What this task involves >>
Among the lines of data below, reproduce only those from the one with "strontium palladium phosphide" through the one with "HSE06 gives trigonal", exactly as they stand, both ends included.

::::::::

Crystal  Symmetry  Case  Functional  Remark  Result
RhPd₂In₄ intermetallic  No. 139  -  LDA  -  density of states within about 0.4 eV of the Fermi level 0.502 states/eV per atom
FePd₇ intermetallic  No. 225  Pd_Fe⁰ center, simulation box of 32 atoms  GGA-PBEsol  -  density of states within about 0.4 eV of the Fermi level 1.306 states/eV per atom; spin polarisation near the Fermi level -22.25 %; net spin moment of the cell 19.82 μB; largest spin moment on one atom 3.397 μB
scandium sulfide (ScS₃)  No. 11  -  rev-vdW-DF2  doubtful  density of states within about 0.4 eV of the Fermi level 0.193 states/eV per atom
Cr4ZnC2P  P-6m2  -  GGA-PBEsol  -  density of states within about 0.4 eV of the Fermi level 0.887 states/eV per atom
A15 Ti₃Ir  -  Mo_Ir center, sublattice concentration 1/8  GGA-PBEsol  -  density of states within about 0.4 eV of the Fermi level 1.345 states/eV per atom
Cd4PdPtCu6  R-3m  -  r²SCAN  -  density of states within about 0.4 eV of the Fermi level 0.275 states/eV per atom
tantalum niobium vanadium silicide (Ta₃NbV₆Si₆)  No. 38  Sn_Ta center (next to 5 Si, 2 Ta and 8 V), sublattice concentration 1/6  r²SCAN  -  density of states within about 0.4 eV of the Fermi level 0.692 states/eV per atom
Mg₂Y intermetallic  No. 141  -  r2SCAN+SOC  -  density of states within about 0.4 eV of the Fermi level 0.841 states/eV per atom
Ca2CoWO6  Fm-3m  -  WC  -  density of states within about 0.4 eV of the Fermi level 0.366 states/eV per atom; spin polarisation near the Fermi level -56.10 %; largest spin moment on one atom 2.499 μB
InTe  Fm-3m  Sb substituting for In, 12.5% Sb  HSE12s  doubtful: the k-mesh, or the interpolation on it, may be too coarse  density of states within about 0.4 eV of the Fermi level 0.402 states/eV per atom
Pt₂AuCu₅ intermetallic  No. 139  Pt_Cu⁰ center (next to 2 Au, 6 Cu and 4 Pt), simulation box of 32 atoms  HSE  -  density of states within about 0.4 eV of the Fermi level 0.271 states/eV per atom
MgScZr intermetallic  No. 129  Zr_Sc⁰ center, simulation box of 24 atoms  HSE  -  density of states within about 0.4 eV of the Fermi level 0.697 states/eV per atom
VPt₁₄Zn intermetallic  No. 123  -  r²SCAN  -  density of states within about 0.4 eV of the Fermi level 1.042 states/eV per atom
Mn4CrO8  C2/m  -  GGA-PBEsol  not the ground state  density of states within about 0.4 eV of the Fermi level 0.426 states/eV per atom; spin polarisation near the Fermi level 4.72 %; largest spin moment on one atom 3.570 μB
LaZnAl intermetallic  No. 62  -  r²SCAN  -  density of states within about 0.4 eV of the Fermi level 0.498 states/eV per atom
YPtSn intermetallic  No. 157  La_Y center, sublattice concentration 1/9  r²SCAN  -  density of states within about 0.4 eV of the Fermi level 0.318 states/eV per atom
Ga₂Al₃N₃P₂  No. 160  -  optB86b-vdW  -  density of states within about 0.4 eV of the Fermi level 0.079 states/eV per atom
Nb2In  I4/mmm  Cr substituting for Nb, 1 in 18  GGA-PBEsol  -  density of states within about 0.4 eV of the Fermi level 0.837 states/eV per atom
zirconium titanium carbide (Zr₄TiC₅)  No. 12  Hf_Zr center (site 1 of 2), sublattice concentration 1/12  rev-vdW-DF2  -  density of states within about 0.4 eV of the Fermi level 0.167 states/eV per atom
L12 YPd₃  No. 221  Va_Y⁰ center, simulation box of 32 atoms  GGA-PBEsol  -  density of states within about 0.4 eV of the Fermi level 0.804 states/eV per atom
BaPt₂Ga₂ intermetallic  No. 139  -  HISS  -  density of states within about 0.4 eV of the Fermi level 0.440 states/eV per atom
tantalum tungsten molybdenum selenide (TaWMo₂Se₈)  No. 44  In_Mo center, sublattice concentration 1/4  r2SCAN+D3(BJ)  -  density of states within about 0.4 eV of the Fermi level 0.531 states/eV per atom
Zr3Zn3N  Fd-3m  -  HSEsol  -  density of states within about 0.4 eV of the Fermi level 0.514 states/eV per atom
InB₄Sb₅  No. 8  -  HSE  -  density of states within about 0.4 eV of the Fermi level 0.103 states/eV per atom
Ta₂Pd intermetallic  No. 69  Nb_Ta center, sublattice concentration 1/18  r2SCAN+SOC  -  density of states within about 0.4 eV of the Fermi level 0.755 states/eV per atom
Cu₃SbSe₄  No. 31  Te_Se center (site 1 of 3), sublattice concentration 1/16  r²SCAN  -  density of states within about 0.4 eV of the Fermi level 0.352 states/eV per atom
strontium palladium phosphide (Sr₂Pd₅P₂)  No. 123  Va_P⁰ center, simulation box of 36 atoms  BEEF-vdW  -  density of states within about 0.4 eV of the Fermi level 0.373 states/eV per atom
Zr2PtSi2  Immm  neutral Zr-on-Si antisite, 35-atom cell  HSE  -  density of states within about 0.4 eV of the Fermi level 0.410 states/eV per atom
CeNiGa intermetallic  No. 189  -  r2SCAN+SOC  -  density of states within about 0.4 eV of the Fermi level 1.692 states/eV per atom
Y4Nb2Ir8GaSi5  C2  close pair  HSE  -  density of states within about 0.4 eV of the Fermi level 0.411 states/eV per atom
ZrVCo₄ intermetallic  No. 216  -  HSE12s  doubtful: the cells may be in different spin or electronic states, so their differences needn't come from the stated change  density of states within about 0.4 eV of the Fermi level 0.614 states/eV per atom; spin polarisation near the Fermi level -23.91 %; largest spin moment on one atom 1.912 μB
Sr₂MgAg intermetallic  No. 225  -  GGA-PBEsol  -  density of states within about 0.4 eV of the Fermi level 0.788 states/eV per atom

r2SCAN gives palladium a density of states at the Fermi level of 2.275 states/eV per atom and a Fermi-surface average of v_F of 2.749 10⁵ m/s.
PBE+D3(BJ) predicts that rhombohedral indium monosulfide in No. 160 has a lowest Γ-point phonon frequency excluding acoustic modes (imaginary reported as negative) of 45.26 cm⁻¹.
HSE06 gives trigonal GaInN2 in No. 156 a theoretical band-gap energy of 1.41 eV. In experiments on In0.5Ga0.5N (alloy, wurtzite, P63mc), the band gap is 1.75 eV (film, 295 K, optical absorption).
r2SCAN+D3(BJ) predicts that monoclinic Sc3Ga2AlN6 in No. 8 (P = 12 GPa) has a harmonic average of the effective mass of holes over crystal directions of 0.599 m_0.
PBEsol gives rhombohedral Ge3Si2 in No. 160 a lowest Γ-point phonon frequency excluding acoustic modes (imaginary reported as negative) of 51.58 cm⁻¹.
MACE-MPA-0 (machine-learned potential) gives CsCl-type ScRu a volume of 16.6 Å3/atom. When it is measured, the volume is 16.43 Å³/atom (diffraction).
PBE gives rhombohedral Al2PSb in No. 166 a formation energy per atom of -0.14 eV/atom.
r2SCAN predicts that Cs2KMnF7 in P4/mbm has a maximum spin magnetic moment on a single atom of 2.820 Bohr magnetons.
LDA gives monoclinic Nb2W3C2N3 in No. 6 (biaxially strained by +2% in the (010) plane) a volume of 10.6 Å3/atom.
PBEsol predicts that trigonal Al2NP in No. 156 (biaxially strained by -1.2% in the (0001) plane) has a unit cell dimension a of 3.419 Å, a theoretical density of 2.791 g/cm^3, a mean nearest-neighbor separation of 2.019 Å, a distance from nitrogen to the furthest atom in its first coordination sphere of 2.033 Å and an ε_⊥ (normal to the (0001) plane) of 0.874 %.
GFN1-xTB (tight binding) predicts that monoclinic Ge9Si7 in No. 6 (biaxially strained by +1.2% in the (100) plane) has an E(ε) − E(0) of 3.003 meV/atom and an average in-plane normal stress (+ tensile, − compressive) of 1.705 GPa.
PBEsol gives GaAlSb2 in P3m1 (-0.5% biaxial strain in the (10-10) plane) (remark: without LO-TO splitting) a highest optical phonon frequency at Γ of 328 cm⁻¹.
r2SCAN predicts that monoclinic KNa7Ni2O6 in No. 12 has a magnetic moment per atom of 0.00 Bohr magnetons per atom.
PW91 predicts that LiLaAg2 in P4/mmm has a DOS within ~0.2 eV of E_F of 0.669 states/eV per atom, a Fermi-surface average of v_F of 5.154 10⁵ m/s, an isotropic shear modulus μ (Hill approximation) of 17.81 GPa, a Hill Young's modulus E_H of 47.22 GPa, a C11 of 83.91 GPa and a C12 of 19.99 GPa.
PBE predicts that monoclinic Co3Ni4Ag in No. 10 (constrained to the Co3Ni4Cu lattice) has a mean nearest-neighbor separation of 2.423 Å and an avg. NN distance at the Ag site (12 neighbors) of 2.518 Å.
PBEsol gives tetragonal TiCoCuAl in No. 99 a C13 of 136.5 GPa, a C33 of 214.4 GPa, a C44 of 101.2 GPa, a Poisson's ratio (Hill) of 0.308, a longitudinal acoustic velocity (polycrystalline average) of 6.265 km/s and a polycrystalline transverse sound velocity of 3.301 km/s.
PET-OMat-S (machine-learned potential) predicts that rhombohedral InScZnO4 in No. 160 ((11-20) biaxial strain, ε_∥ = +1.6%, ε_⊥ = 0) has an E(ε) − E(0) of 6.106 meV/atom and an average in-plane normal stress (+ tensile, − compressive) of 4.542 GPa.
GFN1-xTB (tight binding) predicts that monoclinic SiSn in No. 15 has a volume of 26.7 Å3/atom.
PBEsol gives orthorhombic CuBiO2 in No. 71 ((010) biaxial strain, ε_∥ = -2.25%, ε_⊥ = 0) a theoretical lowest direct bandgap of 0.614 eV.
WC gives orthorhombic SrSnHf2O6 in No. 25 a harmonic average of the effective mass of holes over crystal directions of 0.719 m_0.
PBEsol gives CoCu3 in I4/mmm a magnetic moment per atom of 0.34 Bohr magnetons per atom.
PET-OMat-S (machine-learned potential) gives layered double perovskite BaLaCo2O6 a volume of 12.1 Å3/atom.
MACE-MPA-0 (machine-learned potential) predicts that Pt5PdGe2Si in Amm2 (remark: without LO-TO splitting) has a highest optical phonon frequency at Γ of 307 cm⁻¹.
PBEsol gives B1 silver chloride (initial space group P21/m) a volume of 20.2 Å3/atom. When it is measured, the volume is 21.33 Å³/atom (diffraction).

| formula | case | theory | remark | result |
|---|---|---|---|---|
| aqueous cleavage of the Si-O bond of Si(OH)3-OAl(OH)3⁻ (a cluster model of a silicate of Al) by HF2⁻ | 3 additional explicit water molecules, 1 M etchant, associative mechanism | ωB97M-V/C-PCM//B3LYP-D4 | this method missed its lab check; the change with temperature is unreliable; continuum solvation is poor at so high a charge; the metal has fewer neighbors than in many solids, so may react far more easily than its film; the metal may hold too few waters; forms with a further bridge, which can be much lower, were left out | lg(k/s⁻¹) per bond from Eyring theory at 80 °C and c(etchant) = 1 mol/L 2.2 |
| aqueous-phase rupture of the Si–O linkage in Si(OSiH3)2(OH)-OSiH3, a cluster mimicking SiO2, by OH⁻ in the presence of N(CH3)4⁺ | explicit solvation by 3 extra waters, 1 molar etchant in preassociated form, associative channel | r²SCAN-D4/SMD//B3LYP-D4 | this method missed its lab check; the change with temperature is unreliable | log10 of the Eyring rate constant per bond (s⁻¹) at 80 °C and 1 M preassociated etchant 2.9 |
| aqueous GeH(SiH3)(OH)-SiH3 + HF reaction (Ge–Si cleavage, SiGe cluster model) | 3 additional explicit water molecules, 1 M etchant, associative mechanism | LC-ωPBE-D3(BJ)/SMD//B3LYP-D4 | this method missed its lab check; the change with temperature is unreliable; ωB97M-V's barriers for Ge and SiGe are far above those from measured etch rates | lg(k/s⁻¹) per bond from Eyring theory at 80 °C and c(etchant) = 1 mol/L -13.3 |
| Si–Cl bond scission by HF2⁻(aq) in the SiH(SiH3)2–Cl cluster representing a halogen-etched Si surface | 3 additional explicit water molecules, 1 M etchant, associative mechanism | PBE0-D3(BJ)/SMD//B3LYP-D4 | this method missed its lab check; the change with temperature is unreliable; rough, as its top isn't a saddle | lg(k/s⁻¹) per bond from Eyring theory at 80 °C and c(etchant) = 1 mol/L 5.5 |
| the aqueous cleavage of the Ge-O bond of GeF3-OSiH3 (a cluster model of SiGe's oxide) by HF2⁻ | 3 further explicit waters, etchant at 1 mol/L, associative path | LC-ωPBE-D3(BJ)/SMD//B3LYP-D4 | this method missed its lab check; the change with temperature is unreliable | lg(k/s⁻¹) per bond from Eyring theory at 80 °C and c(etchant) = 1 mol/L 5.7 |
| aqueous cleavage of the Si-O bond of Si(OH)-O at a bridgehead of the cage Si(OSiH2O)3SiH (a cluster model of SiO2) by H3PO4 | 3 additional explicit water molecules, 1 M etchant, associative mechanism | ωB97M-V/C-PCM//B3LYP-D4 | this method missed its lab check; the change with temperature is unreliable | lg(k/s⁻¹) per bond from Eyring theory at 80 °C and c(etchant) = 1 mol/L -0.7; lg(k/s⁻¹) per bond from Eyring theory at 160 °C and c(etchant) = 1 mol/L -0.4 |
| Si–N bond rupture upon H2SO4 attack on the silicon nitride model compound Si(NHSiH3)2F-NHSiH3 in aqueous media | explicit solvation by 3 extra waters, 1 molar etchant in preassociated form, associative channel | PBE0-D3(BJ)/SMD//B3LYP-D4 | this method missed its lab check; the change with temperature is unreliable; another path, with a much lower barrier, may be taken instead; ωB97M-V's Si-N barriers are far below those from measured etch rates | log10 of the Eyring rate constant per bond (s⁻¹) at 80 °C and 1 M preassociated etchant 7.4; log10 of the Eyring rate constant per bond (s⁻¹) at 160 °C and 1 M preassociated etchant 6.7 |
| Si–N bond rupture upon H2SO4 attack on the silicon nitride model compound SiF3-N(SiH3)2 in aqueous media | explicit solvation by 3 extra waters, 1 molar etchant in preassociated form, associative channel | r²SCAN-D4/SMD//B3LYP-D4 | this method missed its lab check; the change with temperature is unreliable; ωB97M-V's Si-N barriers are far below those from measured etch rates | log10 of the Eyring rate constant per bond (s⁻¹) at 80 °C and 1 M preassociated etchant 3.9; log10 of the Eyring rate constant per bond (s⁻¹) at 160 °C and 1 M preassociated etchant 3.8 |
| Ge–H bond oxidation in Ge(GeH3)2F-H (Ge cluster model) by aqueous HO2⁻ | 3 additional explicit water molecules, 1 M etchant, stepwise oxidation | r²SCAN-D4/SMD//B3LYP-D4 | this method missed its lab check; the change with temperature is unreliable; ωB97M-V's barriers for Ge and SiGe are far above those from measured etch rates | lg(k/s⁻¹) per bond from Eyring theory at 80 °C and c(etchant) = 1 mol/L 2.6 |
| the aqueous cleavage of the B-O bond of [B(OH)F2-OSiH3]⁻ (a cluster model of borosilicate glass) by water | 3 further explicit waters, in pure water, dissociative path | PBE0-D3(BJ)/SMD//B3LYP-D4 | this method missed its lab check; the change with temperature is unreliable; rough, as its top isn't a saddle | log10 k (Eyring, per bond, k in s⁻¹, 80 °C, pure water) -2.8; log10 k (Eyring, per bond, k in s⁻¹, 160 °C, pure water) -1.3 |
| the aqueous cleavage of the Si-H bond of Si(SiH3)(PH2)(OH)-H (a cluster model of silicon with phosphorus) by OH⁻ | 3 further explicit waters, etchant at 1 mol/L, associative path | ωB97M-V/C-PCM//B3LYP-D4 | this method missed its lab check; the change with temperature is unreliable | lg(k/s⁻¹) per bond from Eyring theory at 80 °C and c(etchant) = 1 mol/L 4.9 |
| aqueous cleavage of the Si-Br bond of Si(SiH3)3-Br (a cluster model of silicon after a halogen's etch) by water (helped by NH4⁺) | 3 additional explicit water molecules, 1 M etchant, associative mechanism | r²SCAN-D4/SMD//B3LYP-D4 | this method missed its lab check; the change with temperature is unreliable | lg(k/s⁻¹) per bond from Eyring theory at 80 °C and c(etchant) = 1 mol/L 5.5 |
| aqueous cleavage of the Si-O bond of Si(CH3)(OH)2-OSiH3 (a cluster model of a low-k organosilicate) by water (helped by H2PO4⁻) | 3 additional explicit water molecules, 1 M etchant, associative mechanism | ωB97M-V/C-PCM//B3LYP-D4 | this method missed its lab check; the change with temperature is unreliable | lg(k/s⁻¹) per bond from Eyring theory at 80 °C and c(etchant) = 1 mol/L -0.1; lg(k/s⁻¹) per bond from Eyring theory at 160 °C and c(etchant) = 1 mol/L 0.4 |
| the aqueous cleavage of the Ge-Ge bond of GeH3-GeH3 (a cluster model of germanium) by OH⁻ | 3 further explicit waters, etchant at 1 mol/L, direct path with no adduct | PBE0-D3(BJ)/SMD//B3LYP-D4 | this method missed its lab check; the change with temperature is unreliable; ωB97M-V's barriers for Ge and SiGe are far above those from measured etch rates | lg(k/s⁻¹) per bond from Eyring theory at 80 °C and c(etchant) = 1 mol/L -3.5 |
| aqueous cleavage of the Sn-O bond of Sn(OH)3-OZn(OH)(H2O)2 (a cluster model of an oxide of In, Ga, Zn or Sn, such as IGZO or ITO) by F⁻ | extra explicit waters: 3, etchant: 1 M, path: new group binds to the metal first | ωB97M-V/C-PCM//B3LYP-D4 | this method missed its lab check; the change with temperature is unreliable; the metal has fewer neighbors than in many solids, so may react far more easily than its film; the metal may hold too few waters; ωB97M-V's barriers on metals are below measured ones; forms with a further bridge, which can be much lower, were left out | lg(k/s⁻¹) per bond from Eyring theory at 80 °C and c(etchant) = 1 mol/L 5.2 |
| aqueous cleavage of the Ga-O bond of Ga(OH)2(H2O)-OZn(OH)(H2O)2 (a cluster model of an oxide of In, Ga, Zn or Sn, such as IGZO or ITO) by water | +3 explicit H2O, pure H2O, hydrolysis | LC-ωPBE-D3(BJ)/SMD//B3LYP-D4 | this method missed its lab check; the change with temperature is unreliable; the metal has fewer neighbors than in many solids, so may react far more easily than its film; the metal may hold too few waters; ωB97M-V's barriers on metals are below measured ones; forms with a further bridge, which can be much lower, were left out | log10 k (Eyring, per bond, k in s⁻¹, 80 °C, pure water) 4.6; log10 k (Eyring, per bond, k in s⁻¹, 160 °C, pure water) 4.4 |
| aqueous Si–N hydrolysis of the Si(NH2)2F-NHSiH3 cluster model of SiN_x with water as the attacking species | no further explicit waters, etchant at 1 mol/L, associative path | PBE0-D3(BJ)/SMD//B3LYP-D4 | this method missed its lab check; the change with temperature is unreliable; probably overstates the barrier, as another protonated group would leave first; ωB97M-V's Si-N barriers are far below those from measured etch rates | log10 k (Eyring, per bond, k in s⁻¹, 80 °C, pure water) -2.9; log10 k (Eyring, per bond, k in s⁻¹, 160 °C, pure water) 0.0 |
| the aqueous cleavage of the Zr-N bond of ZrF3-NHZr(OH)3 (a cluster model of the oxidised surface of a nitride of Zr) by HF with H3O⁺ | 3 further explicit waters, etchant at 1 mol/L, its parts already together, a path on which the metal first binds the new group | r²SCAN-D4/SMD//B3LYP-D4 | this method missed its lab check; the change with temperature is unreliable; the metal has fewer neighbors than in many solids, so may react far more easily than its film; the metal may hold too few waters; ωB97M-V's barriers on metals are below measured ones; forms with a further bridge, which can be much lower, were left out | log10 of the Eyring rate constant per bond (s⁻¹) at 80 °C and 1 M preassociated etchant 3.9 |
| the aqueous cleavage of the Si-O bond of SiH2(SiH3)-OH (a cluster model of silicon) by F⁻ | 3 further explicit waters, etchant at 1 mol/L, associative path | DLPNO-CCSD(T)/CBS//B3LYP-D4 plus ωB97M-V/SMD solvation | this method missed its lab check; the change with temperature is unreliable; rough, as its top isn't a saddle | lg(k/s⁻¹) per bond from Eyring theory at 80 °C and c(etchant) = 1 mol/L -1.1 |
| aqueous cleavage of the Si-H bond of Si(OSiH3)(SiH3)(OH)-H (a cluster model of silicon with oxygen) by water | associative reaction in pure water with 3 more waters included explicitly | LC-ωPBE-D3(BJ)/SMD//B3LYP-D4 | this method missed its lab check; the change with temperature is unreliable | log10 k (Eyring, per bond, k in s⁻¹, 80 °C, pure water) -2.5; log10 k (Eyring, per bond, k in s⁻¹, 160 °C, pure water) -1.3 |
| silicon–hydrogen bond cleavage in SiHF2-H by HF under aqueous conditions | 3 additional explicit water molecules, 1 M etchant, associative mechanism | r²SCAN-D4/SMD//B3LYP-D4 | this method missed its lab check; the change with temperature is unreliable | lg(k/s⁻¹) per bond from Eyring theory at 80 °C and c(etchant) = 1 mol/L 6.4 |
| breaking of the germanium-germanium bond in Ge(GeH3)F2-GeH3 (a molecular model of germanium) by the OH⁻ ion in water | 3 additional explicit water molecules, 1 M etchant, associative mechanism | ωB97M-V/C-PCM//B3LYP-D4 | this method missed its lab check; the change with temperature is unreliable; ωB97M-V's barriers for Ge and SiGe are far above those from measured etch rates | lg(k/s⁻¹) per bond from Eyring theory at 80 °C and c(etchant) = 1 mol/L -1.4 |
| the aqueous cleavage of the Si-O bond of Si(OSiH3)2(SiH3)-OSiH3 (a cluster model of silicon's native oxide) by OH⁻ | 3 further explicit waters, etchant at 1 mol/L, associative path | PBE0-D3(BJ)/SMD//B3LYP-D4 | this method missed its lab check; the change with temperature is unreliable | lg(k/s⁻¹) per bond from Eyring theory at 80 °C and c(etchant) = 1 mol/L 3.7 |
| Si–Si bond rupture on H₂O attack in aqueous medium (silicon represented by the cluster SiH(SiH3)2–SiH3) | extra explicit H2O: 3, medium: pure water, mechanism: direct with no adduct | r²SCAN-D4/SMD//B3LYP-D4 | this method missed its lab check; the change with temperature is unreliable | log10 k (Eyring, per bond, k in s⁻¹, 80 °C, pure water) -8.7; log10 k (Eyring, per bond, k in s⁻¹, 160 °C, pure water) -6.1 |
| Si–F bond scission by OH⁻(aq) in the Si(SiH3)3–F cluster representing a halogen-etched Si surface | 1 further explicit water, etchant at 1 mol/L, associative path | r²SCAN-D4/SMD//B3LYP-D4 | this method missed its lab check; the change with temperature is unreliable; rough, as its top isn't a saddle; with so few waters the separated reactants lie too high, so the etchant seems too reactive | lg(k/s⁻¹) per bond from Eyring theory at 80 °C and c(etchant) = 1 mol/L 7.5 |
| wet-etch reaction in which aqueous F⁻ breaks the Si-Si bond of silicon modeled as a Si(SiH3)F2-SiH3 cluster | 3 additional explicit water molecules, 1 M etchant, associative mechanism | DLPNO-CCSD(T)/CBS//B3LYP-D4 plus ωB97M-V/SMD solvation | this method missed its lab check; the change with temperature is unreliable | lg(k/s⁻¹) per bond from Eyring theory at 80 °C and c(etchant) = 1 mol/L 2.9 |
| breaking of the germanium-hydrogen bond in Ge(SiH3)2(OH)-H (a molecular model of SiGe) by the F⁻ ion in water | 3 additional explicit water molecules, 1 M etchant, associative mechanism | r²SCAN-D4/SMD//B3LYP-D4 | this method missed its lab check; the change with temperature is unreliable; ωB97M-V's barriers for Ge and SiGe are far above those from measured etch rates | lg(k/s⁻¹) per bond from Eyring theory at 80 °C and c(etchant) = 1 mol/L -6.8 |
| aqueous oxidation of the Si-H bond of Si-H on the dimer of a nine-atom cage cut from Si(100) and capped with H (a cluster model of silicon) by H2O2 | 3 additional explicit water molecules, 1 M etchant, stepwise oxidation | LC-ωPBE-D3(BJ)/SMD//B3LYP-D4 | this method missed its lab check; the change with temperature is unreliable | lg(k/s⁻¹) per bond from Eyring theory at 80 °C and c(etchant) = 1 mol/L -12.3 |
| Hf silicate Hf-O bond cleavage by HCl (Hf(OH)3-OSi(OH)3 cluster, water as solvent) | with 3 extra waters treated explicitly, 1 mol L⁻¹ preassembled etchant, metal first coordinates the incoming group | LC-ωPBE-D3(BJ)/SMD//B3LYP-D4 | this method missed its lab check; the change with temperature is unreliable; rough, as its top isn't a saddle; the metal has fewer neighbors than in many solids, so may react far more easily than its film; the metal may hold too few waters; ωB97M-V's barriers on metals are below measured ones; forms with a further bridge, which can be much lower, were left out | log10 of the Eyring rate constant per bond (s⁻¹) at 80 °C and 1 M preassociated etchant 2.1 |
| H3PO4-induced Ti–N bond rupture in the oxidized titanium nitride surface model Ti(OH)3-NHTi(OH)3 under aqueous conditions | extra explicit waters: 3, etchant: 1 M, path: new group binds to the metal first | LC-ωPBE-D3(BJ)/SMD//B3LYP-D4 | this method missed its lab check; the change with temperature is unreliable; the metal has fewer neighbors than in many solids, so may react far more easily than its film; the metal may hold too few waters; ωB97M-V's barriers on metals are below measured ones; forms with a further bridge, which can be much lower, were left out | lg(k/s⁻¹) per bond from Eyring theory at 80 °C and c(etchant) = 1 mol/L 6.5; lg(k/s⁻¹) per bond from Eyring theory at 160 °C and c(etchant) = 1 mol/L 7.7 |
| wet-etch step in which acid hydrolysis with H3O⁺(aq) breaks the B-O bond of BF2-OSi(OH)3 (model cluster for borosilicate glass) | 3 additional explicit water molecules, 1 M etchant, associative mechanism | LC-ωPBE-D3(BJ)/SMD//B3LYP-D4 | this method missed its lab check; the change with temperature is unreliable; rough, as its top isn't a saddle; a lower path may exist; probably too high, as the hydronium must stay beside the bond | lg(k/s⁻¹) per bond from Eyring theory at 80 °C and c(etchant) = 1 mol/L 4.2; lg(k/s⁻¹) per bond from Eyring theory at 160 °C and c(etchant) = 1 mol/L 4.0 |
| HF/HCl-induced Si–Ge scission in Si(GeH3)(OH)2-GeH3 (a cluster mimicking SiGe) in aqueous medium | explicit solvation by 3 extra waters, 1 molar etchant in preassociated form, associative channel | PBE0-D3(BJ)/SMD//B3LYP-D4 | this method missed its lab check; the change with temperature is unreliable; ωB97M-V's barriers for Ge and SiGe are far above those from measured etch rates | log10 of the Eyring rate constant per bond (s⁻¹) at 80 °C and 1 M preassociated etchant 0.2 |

::::::::

Task output >>
strontium palladium phosphide (Sr₂Pd₅P₂)  No. 123  Va_P⁰ center, simulation box of 36 atoms  BEEF-vdW  -  density of states within about 0.4 eV of the Fermi level 0.373 states/eV per atom
Zr2PtSi2  Immm  neutral Zr-on-Si antisite, 35-atom cell  HSE  -  density of states within about 0.4 eV of the Fermi level 0.410 states/eV per atom
CeNiGa intermetallic  No. 189  -  r2SCAN+SOC  -  density of states within about 0.4 eV of the Fermi level 1.692 states/eV per atom
Y4Nb2Ir8GaSi5  C2  close pair  HSE  -  density of states within about 0.4 eV of the Fermi level 0.411 states/eV per atom
ZrVCo₄ intermetallic  No. 216  -  HSE12s  doubtful: the cells may be in different spin or electronic states, so their differences needn't come from the stated change  density of states within about 0.4 eV of the Fermi level 0.614 states/eV per atom; spin polarisation near the Fermi level -23.91 %; largest spin moment on one atom 1.912 μB
Sr₂MgAg intermetallic  No. 225  -  GGA-PBEsol  -  density of states within about 0.4 eV of the Fermi level 0.788 states/eV per atom

r2SCAN gives palladium a density of states at the Fermi level of 2.275 states/eV per atom and a Fermi-surface average of v_F of 2.749 10⁵ m/s.
PBE+D3(BJ) predicts that rhombohedral indium monosulfide in No. 160 has a lowest Γ-point phonon frequency excluding acoustic modes (imaginary reported as negative) of 45.26 cm⁻¹.
HSE06 gives trigonal GaInN2 in No. 156 a theoretical band-gap energy of 1.41 eV. In experiments on In0.5Ga0.5N (alloy, wurtzite, P63mc), the band gap is 1.75 eV (film, 295 K, optical absorption).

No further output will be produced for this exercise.